The landmark of the north side is a church. The Church of the Ascension, a cruciform Roman Catholic church designed by James Rupert Boyd Barrett, was built between 1953 and 1955 and was the first of five churches Bishop Cornelius Lucey commissioned across Cork in the 1950s. Known as the Rosary churches, each was named for one of the Glorious Mysteries - the Ascension at Gurranabraher, the Assumption at Ballyphehane, the Resurrection at Farranree, the Holy Spirit at Dennehy's Cross and Our Lady Crowned at Mayfield. The tower at Gurranabraher carries a steel cross over four metres tall and weighing around two tonnes, hoisted into place in the early 1960s.
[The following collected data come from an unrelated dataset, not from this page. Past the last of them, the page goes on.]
Estimates for ideal, clean interfaces

| formula | functional | remark | work of separation [J/m²] |
|---|---|---|---|
| tetragonal BiOCl(001)/cubic ScPtSb(100) | ML-r2SCAN+rVV10 | - | 0.56 |
| Pm-3m Pd3Sn(110) on I-42d CaGeN2(001) | ML-r2SCAN+rVV10 | this method failed a lab check: work of separation | 2.16 |
| trigonal GeO$_{2}$(10-11)/rhombohedral BaTiF$_{6}$(01-12) | ML-r2SCAN+rVV10 | - | 1.23 |
| tetragonal ZrSiS(001)/cubic perovskite RbCaF$_{3}$(100) | ML-r2SCAN+rVV10 | this method failed a lab check: work of separation | 0.35 |
| hexagonal MoP(10-11)/orthorhombic ScSi(111) | ML-r2SCAN+rVV10 | - | 3.24 |
| Ce(111) on MgSiN2(100) (β-NaFeO2 structure) | ML-r2SCAN+rVV10 | this method failed its lab check | 2.26 |
| tetragonal Hf$_{2}$Ge(101)/CaF2-type NiSi$_{2}$(111) | ML-r2SCAN+rVV10 | - | 2.9 |
| hexagonal NbN(10-11)/tetragonal TaO$_{2}$(101) | ML-r2SCAN+rVV10 | - | 3.05 |
| Fm-3m Pt(100) on Pnma ZrGe(010) | ML-r2SCAN+rVV10 | - | 4.61 |
| Ce(001) on B-ended VB2(0001) (aluminium diboride structure) | ML-r2SCAN+rVV10 | this method has passed no lab check, and failed one on pairs that react | 4.4 |
| orthorhombic Sr$_{2}$Si(010)/rhombohedral KLaTe$_{2}$(01-12) | ML-r2SCAN+rVV10 | - | 0.74 |
| tetragonal K$_{2}$UO$_{4}$(001)/orthorhombic RuSb$_{2}$(010) | ML-r2SCAN+rVV10 | - | 0.33 |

Estimated by a model fitted to DFT

Q: What does ML-predicted DFT-HSE06 give for Cu on Zr's site next to Fe on Zr's site in HfZrO4 (Pc) (an ordered alloy)?
A: The E$_{bind}$ (neutral defects, positive if bound) is 0.6 eV.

Machine-learning estimates, not calculations

Q: What does surrogate r2SCAN+rVV10 give for hexagonal LaZn5(0001) with a cubic ScB12(111) overlayer?
A: The work of separation is 4.42 J/m².

Q: What does surrogate r2SCAN+rVV10 give for Fm-3m TiN(100) on Im-3m Na(100)?
A: The work of separation is 0.56 J/m².

Task: estimate the surrogate r2SCAN+rVV10 result for rhombohedral AgScO2(0001) with a tetragonal Zr3Te(101) overlayer (remark: this method failed a lab check: work of separation).
Answer: work of separation 3.18 J/m²

Task: estimate the surrogate r2SCAN+rVV10 result for hexagonal LiO(0001) with a cubic Ba3SnO(100) overlayer (remark: this method failed a lab check: work of separation).
Answer: work of separation 1.57 J/m²

Q: What does surrogate r2SCAN+rVV10 give for CaCu5-type ThIr5(0001) with a hexagonal Hf3Al3C5(0001) overlayer?
A: The work of separation is 4.28 J/m².

Task: estimate the surrogate r2SCAN+rVV10 result for HfO2(010) [Pbca] with a hexagonal Dy(10-10) overlayer (remark: this method failed a lab check: work of separation).
Answer: work of separation 2.42 J/m²

Q: What does surrogate r2SCAN+rVV10 give for cubic CaS(100) with a cubic Laves phase YNi2(100) overlayer (remark: this method failed a lab check: work of separation)?
A: The work of separation is 1.09 J/m².

Q: What does surrogate r2SCAN+rVV10 give for cubic Laves phase YPt2(110) with an orthorhombic BaPd(010) overlayer?
A: The work of separation is 1.94 J/m².

Q: What does surrogate r2SCAN+rVV10 give for β-TeO3(01-12) with a rhombohedral AlF3(01-12) overlayer?
A: The work of separation is 2.46 J/m².

Task: estimate the surrogate r2SCAN+rVV10 result for cubic CoSi(110) with a TiSi2(021) [Cmcm] overlayer.
Answer: work of separation 2.72 J/m²

Q: What does surrogate r2SCAN+rVV10 give for Pb(001) bonded to La2SiO5(100) (remark: this method failed a lab check: a work of adhesion's change between two substrates)?
A: The work of separation is 0.57 J/m².

Task: estimate the surrogate r2SCAN+rVV10 result for orthorhombic CaTiO3(001) with a monoclinic Lu2WO6(101) overlayer.
Answer: work of separation 1.81 J/m²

It has been a waymark on the skyline ever since, visible from across the river, and its restoration in recent years was treated locally as a small event.

04 / 07

Things to do outside.

Wear waterproofs. Bring a sandwich. Tell someone where you're going if it's the mountain.

The hill roads and the city view There is no marked heritage trail here - this is a walk you make yourself. Climb the upper roads of the estate to where the streets level out near the church, and the reward is the view: the whole city laid out below, the spires of the south side across the valley, the Lee somewhere in the middle of it. The Church of the Ascension and its cross anchor the top of the walk. Good shoes and a clear evening.
2-3 km loopdistance
1 hourtime
Down to Shandon and the North Cathedral Walk downhill from the parish toward the historic edge of the suburb at Shandon Street, the North Cathedral (St Mary's, the North Chapel to locals) and St Anne's Shandon with its 18th-century tower and the famous bells you can climb to ring yourself. This is the old quarter the estate sits above, and the descent stitches the 1930s housing back onto the medieval city below it.
2 km returndistance
45 minutestime
05 / 07

When to go.

There is no bad time. There are different times.

Spring
Mar-May

Clear spring evenings give the best of the hill - the city view from the upper roads is the whole reason to climb up here, and it wants good light.

◉ Go
Summer
Jun-Aug

Long evenings and the easiest walking weather. The descent to Shandon and the bells of St Anne is a pleasant hour when it is dry.

◉ Go
Autumn
Sep-Oct

GAA season is in full swing and St Vincent's give the place its weekend rhythm. Crisp air and good visibility across the valley.

◉ Go
Winter
Nov-Feb

The hills are steep and exposed, and a wet, dark evening flattens the one thing worth coming for, the view. The church and the pubs keep going regardless.

◐ Mind yourself
06 / 07

What to skip.

Honestly? Don't bother.

If a local was sitting beside you, this is the bit where they'd lean in.

×
Coming for "sights"

Gurranabraher is a residential suburb, not an attraction. There is no visitor centre, no heritage trail, no list of things to tick off. It is worth a look only if you want to understand the city's working half - the view, the church and the streets are the whole of it.

×
Treating it as the same place as the city tourist trail

The North Cathedral, St Anne's Shandon and the Shandon Street pubs sit on the parish's lower edge and are genuinely worth your time. The estate proper, up the hill, is somewhere people live. Walk it with that in mind.

×
Expecting a night out

The pubs here are neighbourhood locals, not destinations. For an evening with food, music and choice you are ten minutes downhill in the city centre. Have a quiet pint on Shandon Street by all means, then go down.

+

Getting there.

By car

Northwest of Cork city centre, up the hill above Blackpool and Shandon. Ten minutes down to the centre in normal traffic; the climbing streets are narrow, so park sensibly. From the N20 / city, head for Shandon Street and the North Cathedral and go up.

By bus

Bus Éireann city routes 201 and 202 serve Gurranabraher and the neighbouring north-side estates, running through to the city centre. Frequent through the day on the metro network.

By train

Kent Station, the main Cork rail station, is on the far side of the city centre, roughly fifteen minutes away by bus or car. Mainline services to Dublin Heuston and to Cobh and Midleton.

By air

Cork Airport (ORK) is on the south side of the city, about twenty-five minutes by car through or around the centre.